Policing not on agenda

Published 1:46 am Wednesday, February 16, 2011

By By MIKE VOSS
mike@wdnweb.com
Contributing Editor

Some people who attended the Washington City Council meeting Monday may have left earlier than expected and disappointed.
They showed up at the meeting expecting to hear discussion about the possibility of the Beaufort County Sheriff’s Office taking over policing duties in the city. That discussion didn’t take place.
At the beginning of the meeting, Mayor Archie Jennings informed the audience and television media the issue was not on the council’s agenda and would not be discussed that evening. Jennings did say that if the matter comes before the council, it would take several months to explore and for the council to reach a decision about the matter.
Apparently, the proposal to have the sheriff’s office take over police protection in Washington has its roots in conversations between some city and county officials. Those conversations touched upon outsourcing some services provided by city departments and the city and county duplicating some services each provides.
Last week, Councilman Doug Mercer acknowledged he spoke with Chief Deputy Harry Meredith about collecting preliminary budget and staffing numbers concerning the matter.
In articles that ran Saturday and Sunday in the Daily News, council members and Beaufort County commissioners commented on the matter. Councilmen Ed Moultrie and Gil Davis did not provide their e-mailed comments in time to make those articles. Their comments, received Monday, follow.

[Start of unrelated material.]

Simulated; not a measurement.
{"formula": "Cs3InPu2Br9", "space_group": "C2/m", "property": "magnetic ground state among collinear orders", "method": {"name": "r²SCAN+rVV10", "program": "dft", "known_error": "On compounds of Ce, Yb and the actinides in our tests, it told rightly whether a magnet has a net moment or is an antiferromagnet in 29 of 41, and gave moments to 30 of 43 that have no magnetic order."}, "notes": ["The moments are spins alone, and a site's is that within a sphere whose radius is about 0.4 of its atom's shortest bond.", "The values with spin–orbit coupling rest on a further run, with no atom moved and the spins started along c. All the others leave it out. A small change in an actinide's spin doesn't show that the coupling matters little.", "The polarisation is averaged over about 0.1 eV.", "A partly filled 5f shell has several states in r²SCAN, and a calculation can end in one that is up to 0.1 eV per atom above the lowest, with another gap and another ranking of the magnetic orders. In our tests, r²SCAN's volumes for metals with moments on plutonium ran from 6% too small to 10% too large. An order of the 5f electrons can distort a crystal far more here than it really does: in our tests it strained a cubic one by 3.5%.", "The moments on plutonium are the spins alone, without the orbital moment, which opposes the spin and is usually as large or larger. The real moments on plutonium, and their order, may be quite different, and in many such metals they vanish. With five 5f electrons plutonium's real moment is about 1 μB at most, and with six it is zero, so a larger spin here doesn't mean a larger real moment.", "Without a U, r²SCAN+rVV10 can turn an insulating oxide or halide with moments into a metal.", "r²SCAN+rVV10 can give a metal moments that are too large, or that the real one lacks, and can choose the wrong order."], "caution": "Some of these results are doubtful; see the notes after them.", "structure": {"cell": {"a": 14.33, "b": 8.232, "c": 10.431, "beta": 91.57}, "sites": [["Cs", "2a", 0, 0, 0], ["Cs", "4i", 0.3362, 0, 0.3409], ["In", "2c", 0, 0, 0.5], ["Pu", "4i", 0.3282, 0, 0.8337], ["Br", "2b", 0, 0.5, 0], ["Br", "4e", 0.25, 0.25, 0], ["Br", "4i", 0.1449, 0, 0.7191], ["Br", "8j", 0.1122, 0.2521, 0.3392]], "relaxed_in": "r²SCAN+rVV10", "starting_structure": "a calculated one from the Alexandria database"}, "values": {"magnetic_order": "ferromagnetic", "kind_of_order_is_decided_in_this_method": false, "net_moment_μB_per_formula_unit": 11.0, "magnetisation_T": 0.21, "site_moments_μB": {"Pu": 5.15}, "spin_polarisation_at_fermi_level_percent": 100, "whole_band_gap_of_the_insulating_spin_eV": 3.25, "with_spin_orbit": {"sizes_of_spin_moments_μB": {"Pu": 4.98}, "net_spin_moment_μB_per_formula_unit": 10.72}, "without_it_on_the_same_k_points": {"sizes_of_spin_moments_μB": {"Pu": 5.15}, "net_spin_moment_μB_per_formula_unit": 11.0}, "list_of_orders_from_another_structure_or_filling": [{"order": "spins opposed in none of the Pu–Pu pairs at 5.87 Å, none at 5.95 Å and all at 8.34 Å", "energy_meV_per_magnetic_atom": -0.7}, {"order": "parallel spins", "energy_meV_per_magnetic_atom": 0}, {"order": "spins opposed in none of the Pu–Pu pairs at 5.87 Å, all at 5.95 Å and none at 8.34 Å", "energy_meV_per_magnetic_atom": 0.4}, {"order": "spins opposed in all of the Pu–Pu pairs at 5.87 Å, none at 5.95 Å and none at 8.34 Å", "energy_meV_per_magnetic_atom": 5.9}, {"order": "spins opposed in all of the Pu–Pu pairs at 5.87 Å, all at 5.95 Å and none at 8.34 Å", "energy_meV_per_magnetic_atom": 33}]}, "ground_state": {"method": "r²SCAN+rVV10", "program": "dft", "energy_above_hull_meV_per_atom": 95}, "notes_on_the_results": {"notes": ["By their coarse meshes of k-points, the list's energies can be several meV off.", "The runs in the list of orders had another structure, spin state or filling of the orbitals than the ground state, so their energies don't measure the coupling of its spins.", "The crystal's relaxation moved far from the starting structure.", "The crystal's relaxation began in space group P-3m1 with 15 atoms in the primitive cell, and didn't keep that symmetry.", "The magnetic order is undecided, since the lowest states are too close to rank with confidence. One of them has opposed spins and no net moment, and the values are for another. The pairs that Br bridges at over 140° are Pu–Br–Pu at 5.87 Å (180°) and 5.95 Å (180°).", "This is the lowest state found from 16 collinear starts. The list's distances and energies, per Pu, are from rougher runs with fewer k-points, on one structure close to the final one. With the two compared states relaxed and with the full k-points, the best other state lies 0.4 meV per Pu higher. The list leaves out further states, from +34 up.", "The starting structure's symmetry leaves electrons in a partly filled degenerate level, so strains that split it were tried too, and led to this state.", "Parallel spins gain 90 meV per Pu on leaving the crystal's symmetry, under which the electrons share a degenerate level's orbitals equally. That comes from filling some of those orbitals rather than others, together with the distortion, and mostly from the filling if the atoms hardly move.", "Spin–orbit coupling, which the search of orders leaves out, splits an f shell's levels by itself, so the real crystal may gain nothing by distorting.", "The ground state's Fermi level lies about 0.1 eV above a gap of about 0.4 eV, with 1 electron between them for every 15 atoms. It is a half-metal, with its gap in the minority spin. DFT can miss strong correlation in the 5f bands of plutonium, so the real states at the Fermi level may be quite different."]}}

“I had no part in any such discussions. I have not seen any figures, only a phone call from a Council member,” Davis wrote. “The Council as a whole needs to decide on what action it wants to take, if any. Until such time, I feel I should not discuss this matter.”

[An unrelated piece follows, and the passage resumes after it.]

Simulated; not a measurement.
{"formula": "YInS3", "space_group": "Ama2", "property": "one free layer's structure and bands, and the energy to peel it off the crystal", "method": {"name": "r²SCAN+rVV10, with HSE06 for the gap that is marked so", "program": "dft", "known_error": "In our tests its exfoliation energies lay within the wide scatter of measurements for three crystals and 35% under the one measurement for a fourth, the gaps of 11 monolayers were on average a fifth narrower than tunnelling spectra give on a substrate (which itself narrows them), and the ionisation energies of three dichalcogenides were within 0.15 eV of the usual values on a substrate, so that with the narrow gaps their affinities came out 0.4 to 0.6 eV too large, while wide-gap BN's ionisation energy was 1.5 eV too small. Those tests were all without HSE06."}, "notes": ["The layer's values leave out spin–orbit coupling.", "The shortest contact between the crystal's layers is S–S.", "The layer was relaxed with about 14 Å of vacuum between its images, keeping its symmetry, and wasn't tested for distortions or unstable vibrations. Its cell is converged to about 0.3% by its stress, with any steps made between relaxations in fixed cells.", "The space group and the ground state are the bulk crystal's, as are the sizes of the errors in the later notes, though their warnings about the method hold for the layer too.", "The remaining notes are on the crystal's structure and ground state.", "The gap in r²SCAN+rVV10 is typically 20 to 30% too narrow, by our tests."], "caution": "Some of these results are doubtful; see the notes after them.", "structure": {"free_layer": {"layer_group_in_its_standard_setting": "pm2_1n", "cell": {"a": 4.016, "b": 6.546, "gamma": 90.0}, "columns": ["element", "x", "y", "height_Å"], "atoms": [["Y", 0.5, 0.5316, -1.629], ["Y", 0.0, 0.0316, 1.629], ["In", 0.0, 0.9696, -2.79], ["In", 0.5, 0.4696, 2.79], ["S", 0.5, 0.8051, -3.763], ["S", 0.0, 0.3373, -2.866], ["S", 0.0, 0.7783, -0.563], ["S", 0.5, 0.2783, 0.563], ["S", 0.5, 0.8373, 2.866], ["S", 0.0, 0.3051, 3.763]], "relaxed_in": "r²SCAN+rVV10"}, "bulk_crystal": {"cell": {"a": 4.044, "b": 20.574, "c": 6.527}, "sites": [["Y", "4b", 0.25, 0.1706, 0], ["In", "4b", 0.25, 0.3838, 0.0576], ["S", "4b", 0.25, 0.0697, 0.7198], ["S", "4b", 0.25, 0.2763, 0.2554], ["S", "4b", 0.25, 0.3911, 0.6892]], "relaxed_in": "r²SCAN+rVV10", "starting_structure": "a guess, made by putting other elements into a known structure and scaling its cell"}}, "values": {"exfoliation_energy_meV_per_Å2": 11.3, "exfoliation_energy_meV_per_atom": 30, "exfoliation_energy_from_a_better_stacking_meV_per_Å2": 15.9, "layer_band_gap_eV": 2.75, "layer_gap_is_direct": true, "layer_valence_top_at": "Γ", "layer_conduction_bottom_at": "Γ", "layer_band_gap_hse06_eV": 3.35, "layer_ionisation_energy_eV": 7.11, "layer_electron_affinity_eV": 4.36, "layer_magnetic_order": "none", "layer_thickness_between_outermost_nuclei_Å": 7.53, "layer_strain_when_freed_percent": {"least": -0.7, "greatest": 0.3}, "layer_spacing_in_the_crystal_Å": 10.29, "shortest_contact_between_layers_Å": 3.51}, "ground_state": {"method": "r²SCAN+rVV10", "program": "dft", "energy_above_hull_meV_per_atom": 71, "magnetic_order": "none"}, "notes_on_the_results": {"notes": ["By an estimate from runs of rigid layers, the crystal would gain 4.6 meV/Å² by sliding its layers to another stacking.", "Where the edges lie is less sure than the gap, since other valleys may come close.", "In HSE06, by the DFT code, at the same positions and without spin–orbit coupling, the layer's gap is 3.35 eV, direct or nearly so. The crystal's gap in HSE06 is 3.03 eV."]}, "run_times": {"this_property": ["r²SCAN+rVV10 single point, 26 runs (10 atoms): from 10 s to 21 s (both of those: 72 k-points) on 4 vCPUs (AMD EPYC), summing to 7.1 min.", "r²SCAN+rVV10 single point, 2 runs (10 atoms, 72 k-points): 8 s each on 16 vCPUs (AMD EPYC).", "r²SCAN+rVV10 relaxation in a fixed cell, 4 runs (10 atoms, 24 k-points, cell with vacuum, 5 steps): 10 to 13 s each on 16 vCPUs (AMD EPYC), summing to 47 s.", "r²SCAN+rVV10 single point with band energies (10 atoms, 24 k-points, bands at 43 k-points, cell with vacuum): 15 s on 16 vCPUs (AMD EPYC).", "r²SCAN+rVV10 single point with band energies (10 atoms, 24 k-points, bands at 8 k-points, cell with vacuum): 16 s on 4 vCPUs (AMD EPYC).", "HSE06 single point with band energies (10 atoms, 18 k-points, bands at 5 k-points): 20 s on 32 vCPUs (AMD EPYC).", "HSE06 single point with band energies (10 atoms, 36 k-points, bands at 2 k-points): 18 s on 16 vCPUs (AMD EPYC).", "Together these used 66 vCPU-minutes."]}}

“The present rumor of the Beaufort County Sheriff’s Department taking over the Washington Police Department has been the talk all over the city. I have not shared my opinion on this issue. However, I am doing so now,” Moultrie wrote. “The chief and I talked two times this past week. We first talked about the 911 communications and whether or not these workers will have a job because of combining the two 911 call centers, which I am against. On our second meeting, it was then that I found out that Councilman Mercer and one of the deputies were looking at numbers to see if this would work. I sat there and talked with the chief who told me that the mayor had mentioned this to him. I sat there and heard in his voice that he was upset that such a thing was talked about without him knowing about it. I looked in his eyes, and then I saw his pain.
“I am against the sheriff’s department taking over the police department. That is like me, a Methodist preacher, saying that I am going to a Baptist church to pastor. Yes, both of them are churches, but it is two different denominations, and the methods of doing things are not the same. So it is with the sheriff’s department and the police department — two law-enforcement agencies, but two different operations.
“I respect my fellow council colleagues. I know that we are facing some hard decisions that we have to make coming up to the budget. My hope, my wish is that we leave our city employees alone. When I talk to some of the city workers, some don’t know what to think, don’t know what some on the council are going to do. The police departments in the past have had some problems, and with any department or agency, you will (have) issues to deal with from time to time. Is this the perfect department? No. However, I feel that the chief and his team are doing their best to make the Washington Police Department one of the best in the state of North Carolina. Let us protect our police department, as they have been called to protect us.”